Virtual machines live in a virtual network on the hypervisor (the operating system upon which a VM resides.) With proper VM isolation, no other tenants can access or even see the other VMs or data. The same ideology applies to network security in a virtualized environment, as well. Simply implement firewalls in front of each VM. Even if the data can be separated successfully, what about data destruction? The time consuming nature and expense make degaussing disks a rare practice in a public cloud hosting environment. Instead, cloud providers often employ an extremely effective and DoD-approved disk wiping utility which performs a number of passes to properly remove data from the target storage unit.

The Reality

CIOs have a fiduciary duty and the ultimate responsibility (legally and ethically) to ensure that the corporation’s sensitive information and data are protected from unauthorized access. CIOs also have limited budgets and resources to work with so they are always researching new and emerging technologies that will reduce cost, increase security and scalability, and maximize efficiencies in their infrastructure. Independent studies have demonstrated that both IaaS and SasS cloud models decrease cost, increase scalability and are extremely efficient when it comes to rapid deployment of new systems.

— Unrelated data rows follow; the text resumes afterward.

| formula | space group | theory | index of refraction (n) |
|---|---|---|---|
| Al<sub>2</sub>CaSe<sub>4</sub> | I-4 | ML-HSE06 | 2.2 |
## Pnma PtSi(100) on 6H SiC(0001)B
ML-r2SCAN+rVV10 with HSE06 band edges results
remark: this method failed a lab check
hole Schottky barrier: 1.56 eV

## Sc₃Ni₃Bi₄ (I-43d)
ML-r2SCAN+rVV10 results
DOS at the Fermi level: 0.578 per eV per atom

formula; space group; theory; result
hexagonal TlTa₇O₁₉; P6̄c2, hexagonal; ML-PBEsol+U; electronic permittivity 6.10
rhombohedral Tl₂HfTeO₆; R3, rhombohedral; ML-DFT-r2SCAN; electronic permittivity by r2SCAN 4.45
hexagonal BaH₄S₂O₉; P6₂22, hexagonal; ML-DFT-HSE06; electronic permittivity 2.29
hexagonal ordered Cs₀.₁₂₅Na₀.₈₇₅CaP; P6̄2m, hexagonal; ML-DFT-r2SCAN; electronic permittivity by r2SCAN 6.45
tetragonal BPS₄; P4̄2c, tetragonal; ML-DFT-HSE06; electronic permittivity 4.65
tetragonal Mg₄Ge₄SbN₇; I4̄2d, tetragonal; ML-DFT-HSE06; electronic permittivity 5.74
monoclinic AlMo₂O₈; Cm, monoclinic; ML-r²SCAN+U and HSE06; electronic permittivity 3.42
rhombohedral BiSnTe₃; R3̄, rhombohedral; ML-HSE06, on the structure from r²SCAN+rVV10; electronic permittivity in HSE06 18.1
tetragonal InLiSe₂; P4̄2₁m, tetragonal; ML-DFT-r2SCAN; electronic permittivity 5.54
LiBeP; I-4m2; ML-DFT-r2SCAN; electronic permittivity by r2SCAN 7.67
orthorhombic Cs₂MgZn₂Te₄; Ibam, orthorhombic; ML-DFT-r2SCAN; electronic permittivity by r2SCAN 5.20
trigonal CaZnGaSi₅As₂; P3̄m1, trigonal; ML-DFT-r2SCAN; electronic permittivity 11.4
triclinic ordered CsRb₂.₅Na₀.₅TlBr₆; P1̄, triclinic; ML-DFT-r2SCAN; electronic permittivity by r2SCAN 3.09
TeO3; Pnna; ML-DFT-r2SCAN; electronic permittivity 3.80
RbNa13Si9Sn6SeO40; P63; ML-DFT-r2SCAN; electronic permittivity 2.75
Sr2MnHfO6; P21/c; ML-r²SCAN+U and HSE06; electronic permittivity 4.86
trigonal KHf₂SbS₆; P3̄1m, trigonal; ML-r²SCAN+rVV10 and HSE06; electronic permittivity 6.21
trigonal CsAu₃Se₂; P3̄m1, trigonal; ML-r²SCAN and r²SCAN+rVV10; electronic permittivity 5.99
trigonal LuCuSeS; P3m1, trigonal; ML-DFT-HSE06; electronic permittivity 7.12
monoclinic Pb₂MnTiO₆; P2₁/c, monoclinic; ML-DFT-HSE06; electronic permittivity 6.94
cubic Mg₂TiO₄; Fd3̄m, cubic; ML-DFT-HSE06; electronic permittivity 3.38
double perovskite Ca₂AlTaO₆; -; ML-r²SCANh; electronic permittivity 3.84
K3Mo2Cl9; P63/mmc; ML-r²SCAN+U+rVV10 and HSE06; electronic permittivity 3.02
rhombohedral Sr₂La₃Sb₃O₁₄; R3̄m, rhombohedral; ML-DFT-HSE06; electronic permittivity 3.73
Within ML-r2SCAN and r2SCAN+rVV10, Zn2InSn3O3F7 (Pbcm) is found to have a high-frequency relative permittivity of 3.66.

Ba4OS3 (No. 47) was studied in ML-r2SCAN and r2SCAN+rVV10, where its high-frequency relative permittivity equals 4.36.

BaTiWO6 (No. 149) was studied in ML-HSE06, where its high-frequency relative permittivity equals 3.90.

ordered Mg0.5Zn0.5Se (No. 122) was studied in ML-r2SCAN and r2SCAN+rVV10, where its high-frequency relative permittivity equals 5.16.

Within ML-r2SCAN+rVV10 and HSE06, MgCr2Se4 (Iba2) is found to have a high-frequency relative permittivity of 8.1.

Within ML-r2SCANh, C14H15N5O (P-1) is found to have a high-frequency relative permittivity of 2.88.

Within ML-r2SCAN, Li4TaH9 (No. 146) is found to have an ε_elec from r2SCAN of 3.64.

Gd4Ga2S9 (No. 14) was studied in ML-r2SCAN and HSE06, where its high-frequency relative permittivity equals 6.28.

Within ML-r2SCAN and r2SCAN+rVV10, NiP2Se6 (No. 5) is found to have a high-frequency relative permittivity of 17.2.

Within ML-HSE06, Sr2HfZrN4 (No. 99) is found to have a high-frequency relative permittivity of 5.88.

Cs2Pd3Se4 (Fmmm) was studied in ML-r2SCAN and r2SCAN+rVV10, where its high-frequency relative permittivity equals 6.92.

Zr3NbBiPbO10 (No. 1) was studied in ML-HSE06, where its high-frequency relative permittivity equals 5.49.

MgPdMoO6 (No. 1) was studied in ML-HSE06, where its high-frequency relative permittivity equals 6.02.

Within ML-HSE06, Ge4Si5O18 (No. 128) is found to have a high-frequency relative permittivity of 2.89.

BaZr2O5 (C2/c) was studied in ML-HSE06, where its high-frequency relative permittivity equals 3.95.

Within ML-r2SCAN, CuAlSiO4 (No. 161) is found to have a high-frequency relative permittivity of 2.56.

Machine-learning estimates for possibly hypothetical materials:

With ML-r²SCAN, we obtain for V10Hg4Sb3C5 in R-3m a FM stabilisation energy against the most favourable competing order of -4 meV per magnetic atom.

Calculations on monoclinic HfO7Si2Ti in No. 5 with ML-r2SCAN+U yield an effective hole mass for density of states calculations of 17.8 m_e.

A meager 3% of the CIOs surveyed in Gartner’s 2011 CIO Agenda reported that the majority of their IT operations reside in the cloud today. 3%. Seems low, doesn’t it? As you can see, a variety of reasons have delayed CIOs decisions to adopt cloud architecture. But with more quality information at their fingertips and proven results in the rearview mirror, the trend is changing.

By 2015, 43% of CIOs expect to have the majority of their IT running in the cloud on Infrastructure-as-a-Service (IaaS) or Software-as-a-Services (SaaS) technologies. In summary, cloud security, if architected and configured properly, can securely host and protect your information systems and sensitive data.